WHAT NEEDS TO BE DONE =
Quote the entries below from the line with "bandgap 0.00 eV" through the line with "scandium 0.298 MHz", both ends included, and only those lines.

Stored data:
Simulation summary

PET-MAD-S 1.6+D3(BJ) (machine-learned potential) gives RbYF4 (space group R-3m) a formation enthalpy of -4.04 eV per atom. MACE-MPA-0 (machine-learned potential) predicts that ZrMoCN (space group P3m1) has a formation enthalpy of -0.51 eV per atom. GGA-PBE predicts that Sr2HfGeO6 (space group Fm-3m) has a formation enthalpy of -2.78 eV per atom. DFT-LDA gives ScSbSe2Te (space group R3m) (remark: doubtful: it includes the strain energy of another functional's geometry) a formation enthalpy of -0.81 eV per atom. MS2 predicts that PtPd2CoSi4 (space group Pm) (remark: doubtful: it includes the strain energy of another functional's geometry) has a formation enthalpy of -0.48 eV per atom. PBE+D3(BJ) predicts that NbF5 (space group I4/m) has a formation enthalpy of -3.01 eV per atom. When NbF5 (C2/m) is measured, the formation enthalpy is -1814 kJ/mol (at 298 K, by fluorine combustion calorimetry). optB88-vdW predicts that Ag2InSn (space group P3m1) (remark: doubtful: it includes the strain energy of another functional's geometry) has a formation enthalpy of 0.13 eV per atom. GGA-PBEsol gives Zr7V (space group P-6m2) a formation enthalpy of 0.11 eV per atom.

First-principles data

crystal; space group; system; method; result
wurtzite-stannite ZnCu₂GeS₄; Pmn2₁; indium on the germanium site, 1 in 4; DFT-r2SCAN; "lattice constant a 7.447 Å; lattice constant b 6.525 Å; lattice constant c 6.211 Å; mean distance from the doped site to its 4 nearest neighbours 2.451 Å; change in volume per atom 1.809 %"
In4GaAs3Sb2; R3m; (11-20) surface, 4.4 Å film; DFT-r2SCAN; electron affinity 3.61 eV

* rhombohedral Li4Pb3O8 (space group R-3m): r2SCAN shifted to the HSE06 gap computed onset energy in excess of the band gap Eg 0.63 eV, direct-transition absorption onset at α = 10 × 10⁴ cm⁻¹ 3.63 eV, absorption coefficient at 589 nm from direct transitions 0.00 per μm, photovoltaic efficiency limit of a 0.5 μm film from direct optical transitions 3.9 %
* tetragonal Sr2Mg4Zn3Ga (space group P-4m2): r²SCAN wavelength of the dip in reflectivity 400 nm, R at the reflectance dip 57 %
* monoclinic AuAl (space group P21/m): r²SCAN incompressibility 117 GPa
* monoclinic CsLuCuSe3 (space group P21/m): HSE computed bandgap 0.00 eV
* ScHf3P4 (space group P2/c): r²SCAN scandium electric field gradient (Vzz) -0.26 ×10²¹ V/m², EFG asymmetry (Sc) 0.23, unsigned quadrupole coupling constant (QCC) of Sc 1.40 MHz, highest pure quadrupole resonance frequency of scandium 0.298 MHz
* C9H13ClNO2P (space group P-1): r2SCAN+rVV10 shifted to the HSE06 gap static index of refraction (electronic only) 1.68, electronic dielectric constant 2.81, index of refraction at 589 nm 1.70, optical anisotropy Δn in the long-wavelength limit 0.201, birefringence value (Δn) at λ = 589 nm 0.224, Abbe number Vd 33
* tetragonal SbOF3 (space group P42/mnm): r2SCAN+rVV10 shifted to the HSE06 gap static index of refraction (electronic only) 1.60, electronic dielectric constant 2.57, index of refraction at 589 nm 1.62, optical anisotropy Δn in the long-wavelength limit 0.076, birefringence value (Δn) at λ = 589 nm 0.079, Abbe number Vd 47
* Hf2Ni2Pd2InAl (space group P-4m2): r²SCAN imaginary part of the interband dielectric function at 3 eV 11, imaginary part of the interband dielectric function at 5 eV 12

WRITTEN ANSWER =
* monoclinic CsLuCuSe3 (space group P21/m): HSE computed bandgap 0.00 eV
* ScHf3P4 (space group P2/c): r²SCAN scandium electric field gradient (Vzz) -0.26 ×10²¹ V/m², EFG asymmetry (Sc) 0.23, unsigned quadrupole coupling constant (QCC) of Sc 1.40 MHz, highest pure quadrupole resonance frequency of scandium 0.298 MHz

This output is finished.